=== DIRECTIONS ===
Where does the word "value" show up in the data? Please find each such line and copy it.

=== THE RECORDS ===
########################################

Q: What does r2SCAN give for B substituting for Si (site 4 of 4) in Sn9Si7 (Cmm2) (7.14% B)?
A: The electronic DOS in a window of about ±0.4 eV centered on the Fermi energy is 0.107 states/eV per atom.

Task: estimate the AM05 result for V2CoNiSi8 (No. 12).
Answer: electronic DOS in a window of about ±0.4 eV centered on the Fermi energy 0.477 states/eV per atom

Task: estimate the PBE result for Cu substituting for Mn (3-fold site) in Mn2Mo3O8 (P63mc) (1 in 4) (remark: not the ground state; doubtful: this method may have relaxed the cell to another structure than the given one).
Answer: electronic DOS in a window of about ±0.4 eV centered on the Fermi energy 0.275 states/eV per atom, electron spin polarization in an energy window around EF 42.70 %, total spin moment ms of the cell 14 μ_B and largest local spin magnetic moment μ_spin 4.270 μ_B

Q: What does WC give for NbMoCo2Si2 (No. 31) (remark: doubtful: the average over energy may be far from the value at the Fermi level itself, and can even change the other way)?
A: The electronic DOS in a window of about ±0.4 eV centered on the Fermi energy is 0.653 states/eV per atom.

Task: estimate the PBEsol result for a neutral Ga antisite on the Ag site in AgGaSn2O6 (No. 146) (periodic cell with 40 atoms) (remark: doubtful: the average over energy may be far from the value at the Fermi level itself, and can even change the other way).
Answer: electronic DOS in a window of about ±0.4 eV centered on the Fermi energy 0.066 states/eV per atom

Task: estimate the PBE result for Ta substituting for W in WReO6 (No. 123) (1 out of 4) (remark: doubtful).
Answer: electronic DOS in a window of about ±0.4 eV centered on the Fermi energy 0.153 states/eV per atom

Q: What does revTPSS give for Co2PtPd (Cmmm)?
A: The electronic DOS in a window of about ±0.4 eV centered on the Fermi energy is 1.076 states/eV per atom, the electron spin polarization in an energy window around EF is -66.44 % and the largest local spin magnetic moment μ_spin is 1.976 μ_B.

Task: estimate the r²SCAN+rVV10 result for a neutral Ir antisite on the vanadium site in VIr3 (No. 221) (periodic cell with 32 atoms).
Answer: electronic DOS in a window of about ±0.4 eV centered on the Fermi energy 0.664 states/eV per atom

DFT results

Q: What does Hartree-Fock give for LiAgAl2Sn2Se8 (Imm2) (remark: doubtful: it includes the strain energy of another functional's geometry)?
A: The energy relative to the composition-weighted average of AgAlSnSe4 and LiAlSnSe4 in their Imma forms is 3.683 meV atom⁻¹.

{"compound": "AlLuO3 perovskite", "method": "r2SCAN with the gap of HSE06, with independent particles", "largest principal refractive index in the long-wavelength limit": 1.93, "Wemple–DiDomenico oscillator energy [eV]": 12.2}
{"compound": "Mg3CuAl3Ge2", "space_group": "P-62m", "method": "r²SCAN", "volume [Å³/atom]": 17}
{"compound": "monoclinic Pb₃GeSi₄C₄Sn₄", "space_group": "C2", "method": "GGA-PBEsol", "remark": "doubtful: it relaxed to a cell whose proportions differ from the given one's by over 8%", "volume [Å³/atom]": 20}
{"compound": "hexagonal BaRh₂In", "space_group": "P6₃/mmc", "method": "PET-OMat-S (machine-learned potential)", "volume [Å³/atom]": 27}
{"compound": "monoclinic ordered Cu₂ZrTe₀.₅S₂.₅", "space_group": "Cm", "method": "r²SCAN", "volume [Å³/atom]": 20}
{"compound": "orthorhombic Fe₆Co₂PdPtNi₆", "space_group": "Fmm2", "method": "GGA-PBEsol", "volume [Å³/atom]": 11}
{"compound": "tetragonal CsVN₂", "space_group": "I4₁/amd", "method": "HSE", "volume [Å³/atom]": 18}
{"compound": "Nb2MnIr3", "space_group": "P2/m", "method": "GGA-PBEsol", "remark": "doubtful: it relaxed to a cell whose proportions differ from the given one's by over 8%", "volume [Å³/atom]": 15}
{"compound": "tetragonal Na₄UO₅", "space_group": "I4/m", "method": "HSE", "volume [Å³/atom]": 13}
{"compound": "tetragonal YOs₂Si₂", "space_group": "I4/mmm", "method": "GGA-PBEsol", "volume [Å³/atom]": 16}
{"compound": "Y3Cu2Al", "space_group": "P4/mmm", "method": "r²SCAN+D3(BJ)-ATM", "volume [Å³/atom]": 21}
{"compound": "monoclinic ordered Hf₀.₄Zr₀.₆S₁.₄Se₀.₆", "space_group": "Cm", "method": "rVV10", "volume [Å³/atom]": 24}
{"compound": "NbW3Mo6", "space_group": "P21/m", "method": "SevenNet-l3i5 (machine-learned potential)", "volume [Å³/atom]": 16}
{"compound": "monoclinic LaRhSi₂", "space_group": "P2₁/m", "method": "GGA-PBEsol", "volume [Å³/atom]": 19}
{"compound": "tetragonal Cs₂TcBr₄I₂", "space_group": "I4/mmm", "method": "GGA-PBEsol", "volume [Å³/atom]": 34}
{"compound": "orthorhombic ordered Cs₂La₂Bi₂Se₀.₅S₀.₅", "space_group": "Cmmm", "method": "r²SCAN", "volume [Å³/atom]": 45}
{"compound": "hexagonal ordered Sn₀.₅Si₀.₅O₂", "space_group": "P6₃", "method": "r²SCAN", "volume [Å³/atom]": 19}
{"compound": "monoclinic Zr₄Ti₄CuAg₃", "space_group": "Cm", "method": "GGA-PBEsol", "volume [Å³/atom]": 18}
{"compound": "CsRbMnI6", "space_group": "F-43m", "method": "AM05+U", "volume [Å³/atom]": 41}
{"compound": "monoclinic MgPdAuZn₅", "space_group": "C2/m", "method": "PET-MAD-S 1.6 (machine-learned potential)", "volume [Å³/atom]": 16}
{"compound": "orthorhombic RhPt₃", "space_group": "Fmmm", "method": "r²SCAN+SOC", "volume [Å³/atom]": 15}
{"compound": "tetragonal ZnWO₄", "space_group": "I4₁/a", "method": "PET-OMat-S (machine-learned potential)", "volume [Å³/atom]": 12, "measured": "ZnWO4 (P2/c): volume = 11.07 Å³/atom (293 K, diffraction)"}
{"compound": "TiIrGe", "space_group": "P-62m", "method": "r²SCAN", "volume [Å³/atom]": 15}
{"compound": "monoclinic FrNa₂LiCu₂P₂", "space_group": "C2/m", "method": "PET-MAD-S 1.6 (machine-learned potential)", "volume [Å³/atom]": 25}
{"compound": "Mg3Zn3S5Se", "space_group": "P1", "method": "MACE-MPA-0 (machine-learned potential)", "volume [Å³/atom]": 22}
{"compound": "orthorhombic Y₂GaTe", "space_group": "Cmcm", "method": "r²SCAN", "volume [Å³/atom]": 27}
{"compound": "monoclinic Ru₂Rh₂Co₅Pt", "space_group": "C2/m", "method": "GGA-PBEsol", "volume [Å³/atom]": 12}
{"compound": "monoclinic RbNaCdO₂", "space_group": "C2/c", "method": "HSE", "volume [Å³/atom]": 18}
{"compound": "tetragonal MoO₂", "method": "SevenNet-l3i5 (machine-learned potential)", "volume [Å³/atom]": 12, "measured": "volume = 11.02 Å³/atom (diffraction)"}
{"compound": "trigonal Cu₂SnP₂", "space_group": "P3̄m1", "method": "MACE-MPA-0 (machine-learned potential)", "volume [Å³/atom]": 17}
{"compound": "L12-ordered Au₃Cu", "method": "r²SCAN", "volume [Å³/atom]": 16, "measured": "volume = 15.58 Å³/atom (diffraction)"}
{"compound": "tetragonal CoPdNi₂", "space_group": "I4̄m2", "method": "EAM (force field)", "volume [Å³/atom]": 12}
{"compound": "CaMg2S3", "space_group": "P-3m1", "method": "r²SCAN", "volume [Å³/atom]": 19}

########################################

=== YOUR SOLUTION ===
Q: What does WC give for NbMoCo2Si2 (No. 31) (remark: doubtful: the average over energy may be far from the value at the Fermi level itself, and can even change the other way)?
Task: estimate the PBEsol result for a neutral Ga antisite on the Ag site in AgGaSn2O6 (No. 146) (periodic cell with 40 atoms) (remark: doubtful: the average over energy may be far from the value at the Fermi level itself, and can even change the other way).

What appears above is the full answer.